▶ _Exercises_:
1 - Which Hardy poem does the passage on his poetic self-portraits say "reads as a dirge"?
2 - From the passage on Hardy's poetic self-portraits, please list the last word of each of the four lines in the stanza that opens with "But Time, to make me grieve".

▶ _Excerpted passage_:
◇ ◇ ◇ ◇ ◇ ◇ ◇

6Hardy’s relationship with mimesis is known to have been a rather vexed one, and in his poetic “self-portraits”, the mirror does not serve to attest to the truth of the picture. On the very opposite, it seems to substitute an image for another, and to offer a simulacrum, a ghostly projection only given in the conditional modality:
I Look Into My Glass
I look into my glass,
And view my wasting skin,
And say, ‘Would God it came to pass
My heart had shrunk as thin!’
For then I, undistrest
By hearts grown cold to me,
Could lonely wait my endless rest
With equanimity.
But Time, to make me grieve,
Part steals, lets part abide;
And shakes this fragile frame at eve
With throbbings of noontide. (Hardy 81)
7This poem only offers the tantalising shadow of a self-portrait. Nowhere is the poet’s whole face mentioned. What catches his eye is a thin “skin” that veils just as much as it reveals – literally a “shagreen”, “peau de chagrin”, which acts as both a metaphor and a metonymy for the process of disappearance, the erasure of the body. This body has so much dwindled at the end of the poem as to lose substance and be called a “frame” – as if it could identify with the mirror frame, the material border enclosing the empty space of a vanished reflection, a passing existence. And the fricative sounds linking the “fragile frame” and the heart’s “throbbing” make us hear and feel the speaker’s trembling apprehension at this foreseen and foretold disappearance.
8Instead of presenting a stable physical image, the mirror suggests an ongoing “wasting” process, in the progressive form; one that reveals or displays the agency of time in the look of a face – a process to which Hardy dedicates another poem, “Faded Face”, which reads as a dirge, a lament on a face discovered too late, past the beauty of its prime:
How was this I did not see
Such a look as here was shown
Ere its womanhood had blown
Past its first felicity? –
That I did not know you young,
Faded Face,
Know you young! (Hardy 447).

◇ ◇ ◇ ◇ ◇ ◇ ◇

▶ _Data excerpts_:
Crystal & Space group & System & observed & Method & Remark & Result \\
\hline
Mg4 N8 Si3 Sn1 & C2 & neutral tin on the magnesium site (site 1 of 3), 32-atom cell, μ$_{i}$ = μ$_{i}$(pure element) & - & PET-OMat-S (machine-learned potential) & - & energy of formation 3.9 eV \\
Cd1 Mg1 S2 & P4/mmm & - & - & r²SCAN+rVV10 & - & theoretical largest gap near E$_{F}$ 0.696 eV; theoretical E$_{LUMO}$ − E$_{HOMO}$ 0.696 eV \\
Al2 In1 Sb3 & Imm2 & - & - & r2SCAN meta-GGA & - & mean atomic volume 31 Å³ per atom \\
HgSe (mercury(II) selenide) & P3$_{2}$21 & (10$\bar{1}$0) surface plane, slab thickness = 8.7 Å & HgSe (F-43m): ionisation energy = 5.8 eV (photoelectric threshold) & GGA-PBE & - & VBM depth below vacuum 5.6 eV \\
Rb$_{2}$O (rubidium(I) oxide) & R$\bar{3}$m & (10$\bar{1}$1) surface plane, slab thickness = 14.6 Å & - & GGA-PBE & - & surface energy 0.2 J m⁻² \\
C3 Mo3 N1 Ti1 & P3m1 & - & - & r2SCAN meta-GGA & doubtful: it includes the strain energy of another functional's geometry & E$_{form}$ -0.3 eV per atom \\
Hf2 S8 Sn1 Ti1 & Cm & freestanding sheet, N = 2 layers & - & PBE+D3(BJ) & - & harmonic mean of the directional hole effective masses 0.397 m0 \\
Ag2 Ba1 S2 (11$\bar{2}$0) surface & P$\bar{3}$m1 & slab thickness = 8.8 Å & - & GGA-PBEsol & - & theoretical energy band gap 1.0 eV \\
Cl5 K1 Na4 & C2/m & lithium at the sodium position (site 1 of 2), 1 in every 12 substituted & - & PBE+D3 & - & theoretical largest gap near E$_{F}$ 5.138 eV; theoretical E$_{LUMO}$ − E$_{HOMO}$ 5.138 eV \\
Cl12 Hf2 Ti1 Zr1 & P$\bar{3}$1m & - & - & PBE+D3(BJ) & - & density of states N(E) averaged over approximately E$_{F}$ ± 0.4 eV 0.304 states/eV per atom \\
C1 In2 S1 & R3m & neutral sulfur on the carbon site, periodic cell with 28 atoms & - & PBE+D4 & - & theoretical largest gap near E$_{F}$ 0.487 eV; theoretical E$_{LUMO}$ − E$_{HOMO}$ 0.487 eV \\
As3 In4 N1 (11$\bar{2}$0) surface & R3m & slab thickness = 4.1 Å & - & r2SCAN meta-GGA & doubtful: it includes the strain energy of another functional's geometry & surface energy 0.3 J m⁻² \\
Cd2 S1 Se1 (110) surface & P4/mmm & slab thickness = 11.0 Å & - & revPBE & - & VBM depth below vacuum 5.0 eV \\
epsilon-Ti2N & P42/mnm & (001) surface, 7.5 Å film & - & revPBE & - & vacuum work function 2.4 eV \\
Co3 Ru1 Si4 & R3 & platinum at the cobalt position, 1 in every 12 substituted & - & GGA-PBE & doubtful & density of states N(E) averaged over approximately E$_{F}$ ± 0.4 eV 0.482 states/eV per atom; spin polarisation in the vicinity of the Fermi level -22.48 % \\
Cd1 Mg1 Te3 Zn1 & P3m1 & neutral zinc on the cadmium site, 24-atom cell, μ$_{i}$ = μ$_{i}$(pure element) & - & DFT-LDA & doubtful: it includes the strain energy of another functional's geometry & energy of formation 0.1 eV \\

◇ ◇ ◇ ◇ ◇ ◇ ◇

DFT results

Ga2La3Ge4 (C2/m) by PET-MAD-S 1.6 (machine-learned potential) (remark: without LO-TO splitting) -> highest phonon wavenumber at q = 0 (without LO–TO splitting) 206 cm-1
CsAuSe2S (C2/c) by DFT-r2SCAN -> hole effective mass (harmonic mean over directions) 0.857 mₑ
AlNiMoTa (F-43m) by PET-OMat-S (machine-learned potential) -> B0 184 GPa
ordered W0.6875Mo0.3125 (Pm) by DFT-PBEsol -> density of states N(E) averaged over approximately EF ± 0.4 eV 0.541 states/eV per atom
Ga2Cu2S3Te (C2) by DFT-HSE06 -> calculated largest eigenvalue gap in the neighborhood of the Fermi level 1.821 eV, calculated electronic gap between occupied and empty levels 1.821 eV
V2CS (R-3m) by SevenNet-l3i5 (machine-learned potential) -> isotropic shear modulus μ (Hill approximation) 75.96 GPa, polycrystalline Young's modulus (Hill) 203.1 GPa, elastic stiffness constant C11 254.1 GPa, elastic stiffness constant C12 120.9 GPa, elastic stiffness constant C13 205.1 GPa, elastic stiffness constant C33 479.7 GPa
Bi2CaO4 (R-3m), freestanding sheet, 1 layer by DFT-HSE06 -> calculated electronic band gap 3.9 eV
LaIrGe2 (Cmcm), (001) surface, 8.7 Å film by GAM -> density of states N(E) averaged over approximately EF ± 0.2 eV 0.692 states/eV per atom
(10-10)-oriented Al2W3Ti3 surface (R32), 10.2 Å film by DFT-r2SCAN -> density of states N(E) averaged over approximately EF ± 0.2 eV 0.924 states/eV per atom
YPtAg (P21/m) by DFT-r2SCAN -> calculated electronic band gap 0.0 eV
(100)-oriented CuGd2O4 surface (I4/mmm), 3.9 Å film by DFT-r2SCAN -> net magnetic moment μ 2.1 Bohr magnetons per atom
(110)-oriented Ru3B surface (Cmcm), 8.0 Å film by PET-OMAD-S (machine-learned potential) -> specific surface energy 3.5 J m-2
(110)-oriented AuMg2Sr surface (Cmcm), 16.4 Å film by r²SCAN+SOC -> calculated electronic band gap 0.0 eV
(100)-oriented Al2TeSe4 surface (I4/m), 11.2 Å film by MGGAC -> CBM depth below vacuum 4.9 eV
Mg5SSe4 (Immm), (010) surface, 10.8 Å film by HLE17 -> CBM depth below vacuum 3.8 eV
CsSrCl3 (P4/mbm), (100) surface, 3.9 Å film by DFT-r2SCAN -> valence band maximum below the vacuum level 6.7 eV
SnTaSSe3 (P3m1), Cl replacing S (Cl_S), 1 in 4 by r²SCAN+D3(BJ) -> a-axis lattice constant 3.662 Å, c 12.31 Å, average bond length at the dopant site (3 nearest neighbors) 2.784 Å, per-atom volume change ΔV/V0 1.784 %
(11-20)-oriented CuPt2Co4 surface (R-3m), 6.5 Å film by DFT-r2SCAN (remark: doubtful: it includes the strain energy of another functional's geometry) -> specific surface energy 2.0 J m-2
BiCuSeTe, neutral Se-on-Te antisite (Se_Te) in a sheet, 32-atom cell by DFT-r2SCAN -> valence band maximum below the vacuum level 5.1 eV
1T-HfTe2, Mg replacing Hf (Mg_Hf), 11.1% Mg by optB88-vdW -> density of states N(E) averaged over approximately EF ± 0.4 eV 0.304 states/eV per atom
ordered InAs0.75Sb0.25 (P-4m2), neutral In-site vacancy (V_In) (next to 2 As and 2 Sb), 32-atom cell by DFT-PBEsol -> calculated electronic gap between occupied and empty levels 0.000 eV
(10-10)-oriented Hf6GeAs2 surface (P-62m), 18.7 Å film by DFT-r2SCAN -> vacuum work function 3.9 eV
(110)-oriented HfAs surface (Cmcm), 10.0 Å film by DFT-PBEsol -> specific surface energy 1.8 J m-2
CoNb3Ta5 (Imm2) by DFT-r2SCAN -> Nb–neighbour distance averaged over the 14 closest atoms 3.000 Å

◇ ◇ ◇ ◇ ◇ ◇ ◇

▶ _List of solutions_:
1 - "Faded Face"

2 -
- grieve
- abide
- eve
- noontide